Trump Republicans consider immigration the most critical of all potential threats facing the United States.

By Dina Smeltz
Senior Fellow, Public Opinion and Foreign Policy
The Chicago Council on Global Affairs

By Craig Kafura
Assistant Director, Public Opinion and Foreign Policy
The Chicago Council on Global Affairs
While Republicans have been concerned about immigration since the Chicago Council first started asking about the issue in 1998, those concerns reached new heights starting in 2016. It’s no coincidence that just one year prior, Donald Trump entered the GOP primary race. He launched his campaign in 2015 with an all-guns-blazing approach to the issue of immigration, calling for the construction of a border wall in the southern United States and strengthening the “enforcement arm” of the Immigration and Customs Enforcement office. Trump’s rivals for the 2024 GOP presidential nomination vary in the extent to which they embrace his extreme views on immigration, but they generally also signal a tough approach to the issue as one of their key strategies to attract voters.

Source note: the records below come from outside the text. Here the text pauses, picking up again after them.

Q: What does MVS give for La3YBiSb3 (Amm2)?
A: The electronic DOS in a window of about ±0.4 eV centered on the Fermi energy is 0.083 states/eV per atom.

Task: estimate the r2SCAN result for Ta_Mo in IrMoO5 (Amm2, #38) (1/4 substitution) (remark: doubtful: the average over energy may be far from the value at the Fermi level itself, and can even change the other way).
Answer: electronic DOS in a window of about ±0.4 eV centered on the Fermi energy 0.256 states/eV per atom

Task: estimate the rVV10 result for Zr_Sc in ScIrSn (P4/nmm, #129) (1/8 substitution) (remark: doubtful: the average over energy may be far from the value at the Fermi level itself, and can even change the other way).
Answer: electronic DOS in a window of about ±0.4 eV centered on the Fermi energy 0.466 states/eV per atom

Task: estimate the HSE06 result for Ag_Ga in L12 Fe3Ga (1/8 substitution).
Answer: electronic DOS in a window of about ±0.4 eV centered on the Fermi energy 0.467 states/eV per atom, spin polarisation of the electronic states near the Fermi level -43.51 %, net spin magnetization integrated over the cell 69.77 Bohr magnetons and largest local spin magnetic moment μ_spin 3.133 Bohr magnetons

Task: estimate the r2SCAN result for Sc2Ti2N3 (P-1, #2).
Answer: electronic DOS in a window of about ±0.4 eV centered on the Fermi energy 0.394 states/eV per atom

Task: estimate the HSE06 result for RbTi5Se8 (C2/m, #12).
Answer: electronic DOS in a window of about ±0.4 eV centered on the Fermi energy 0.353 states/eV per atom

Task: estimate the HSE06 result for Cd_Ga in BaZn3Ga4 (P4/mmm, #123) (1/16 substitution).
Answer: electronic DOS in a window of about ±0.4 eV centered on the Fermi energy 0.340 states/eV per atom

Task: estimate the AM05 result for In3SbSe2 (I4/mmm, #139) (remark: doubtful).
Answer: electronic DOS in a window of about ±0.4 eV centered on the Fermi energy 0.305 states/eV per atom

Q: What does PBEsol give for SrAu4In (F-43m, #216)?
A: The electronic DOS in a window of about ±0.4 eV centered on the Fermi energy is 0.479 states/eV per atom, the Voigt–Reuss–Hill shear modulus is 20.50 GPa, the VRH-averaged elastic modulus E is 57.54 GPa, the elastic stiffness c11 is 117.0 GPa, the elastic stiffness c12 is 90.52 GPa and the elastic stiffness c44 is 27.49 GPa.

Task: estimate the r2SCAN result for CuSbF6 (Fm-3m).
Answer: electronic DOS in a window of about ±0.4 eV centered on the Fermi energy 0.337 states/eV per atom, spin polarisation of the electronic states near the Fermi level -29.61 % and largest local spin magnetic moment μ_spin 0.091 Bohr magnetons

Task: estimate the r2SCAN result for Br substituting for N in MnN (Fm-3m) (1 in 16) (remark: not the ground state).
Answer: electronic DOS in a window of about ±0.4 eV centered on the Fermi energy 0.475 states/eV per atom, spin polarisation of the electronic states near the Fermi level 19.07 %, net spin magnetization integrated over the cell 54.73 Bohr magnetons and largest local spin magnetic moment μ_spin 3.506 Bohr magnetons

Task: estimate the r2SCAN result for Zr2Fe3Si (P6_3/mmc, #194).
Answer: electronic DOS in a window of about ±0.4 eV centered on the Fermi energy 0.466 states/eV per atom, spin polarisation of the electronic states near the Fermi level 4.09 % and largest local spin magnetic moment μ_spin 2.234 Bohr magnetons

Q: What does PBEsol give for Ca3Cu2O4Cl2 (I4/mmm, #139)?
A: The electronic DOS in a window of about ±0.4 eV centered on the Fermi energy is 0.147 states/eV per atom.

Task: estimate the OFR2 result for Au substituting for Pt in MnPt2Ag (P2/m) (1 in 16).
Answer: electronic DOS in a window of about ±0.4 eV centered on the Fermi energy 0.559 states/eV per atom, net spin magnetization integrated over the cell 0.000 Bohr magnetons and largest local spin magnetic moment μ_spin 3.807 Bohr magnetons

Q: What does rev-vdW-DF2 give for neutral Au_i in Au5Cu3Sn8 (P3m1, #156) (supercell size: 48 atoms)?
A: The electronic DOS in a window of about ±0.4 eV centered on the Fermi energy is 0.343 states/eV per atom.

Q: What does r2SCAN give for Zr_W (site 1 of 2) in TiTaW2Co12 (Amm2, #38) (1/4 substitution)?
A: The electronic DOS in a window of about ±0.4 eV centered on the Fermi energy is 0.820 states/eV per atom.

Task: estimate the PBEsol+D3(BJ) result for neutral V_Mg (next to 2 Al and 10 Mg) in Mg14CuAl (P-6m2, #187) (supercell size: 48 atoms).
Answer: electronic DOS in a window of about ±0.4 eV centered on the Fermi energy 0.371 states/eV per atom

Task: estimate the r2SCAN result for F_O (next to 2 Cu) in Ca2CuO3 (dicalcium cuprate) (Immm, #71) (1/15 substitution) (remark: doubtful: the average over energy may be far from the value at the Fermi level itself, and can even change the other way).
Answer: electronic DOS in a window of about ±0.4 eV centered on the Fermi energy 0.152 states/eV per atom

Q: What does PBEsol give for Ga substituting for Co (site 2 of 2) in Co2Si (Pnma) (1 in 16)?
A: The electronic DOS in a window of about ±0.4 eV centered on the Fermi energy is 0.871 states/eV per atom, the spin polarisation of the electronic states near the Fermi level is -10.17 %, the net spin magnetization integrated over the cell is 4.095 Bohr magnetons and the largest local spin magnetic moment μ_spin is 0.414 Bohr magnetons.

Task: estimate the LDA result for Cu_Pd in Ti6PdAu (Pm-3, #200) (1/4 substitution).
Answer: electronic DOS in a window of about ±0.4 eV centered on the Fermi energy 1.247 states/eV per atom

Task: estimate the LDA result for a neutral Cu vacancy in MgCuO2 (Cmme) (32-atom cell).
Answer: electronic DOS in a window of about ±0.4 eV centered on the Fermi energy 0.315 states/eV per atom

Task: estimate the LDA result for La8Sn5Te (I-4, #82).
Answer: electronic DOS in a window of about ±0.4 eV centered on the Fermi energy 0.755 states/eV per atom

Task: estimate the r2SCAN result for HfRh4NiZn2 (P4/mmm, #123).
Answer: electronic DOS in a window of about ±0.4 eV centered on the Fermi energy 0.435 states/eV per atom, spin polarisation of the electronic states near the Fermi level -29.78 % and largest local spin magnetic moment μ_spin 1.156 Bohr magnetons

Q: What does PBEsol give for Pb_Ga in Ca3GaO (Pm-3m, #221) (1/7 substitution)?
A: The electronic DOS in a window of about ±0.4 eV centered on the Fermi energy is 0.543 states/eV per atom.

These policies seem to mostly align with Republican supporters among the US public, whether they are “Trump Republicans” who express a very favorable view of the former president (47% of Republicans) or “non-Trump Republicans” who express a somewhat favorable or unfavorable view (53% of Republicans).1 Majorities of both camps consider immigration a critical threat to the United States and support using the US military to prevent immigrants from crossing the southern border. But there are large disparities between Trump and non-Trump Republicans on legal immigration levels and whether undocumented immigrants should be provided a path to citizenship or be forced to leave the country.
Key Findings
- Trump Republicans consider immigration the most critical of all potential threats facing the United States (88%). A majority of non-Trump Republicans also consider immigration a critical threat (67%), but not as threatening as cyberattacks, weakening democracy in the United States, or the development of China as a world power.
- Two-thirds of Trump Republicans say legal immigration should be decreased (66%). A slight plurality of non-Trump Republicans say legal immigration should remain at present levels (42% vs. 38% decreased)
- When asked about undocumented immigrants currently working in the United States, non-Trump Republicans are far more likely than Trump Republicans to prefer a path to citizenship immediately or after a waiting period (51% vs. 32%).
- A slim majority (54%) of Trump Republicans support deportations for undocumented immigrants working in the United States. Only 29 percent of non-Trump Republicans agree.
- Large majorities of Trump Republicans (92%) and non-Trump Republicans (67%) would support using the US military to prevent immigrants from coming into the United States from Mexico.
- Smaller majorities of both groups would also favor sending US troops to combat drug cartels in Mexico (72% of Trump, 57% non-Trump Republicans).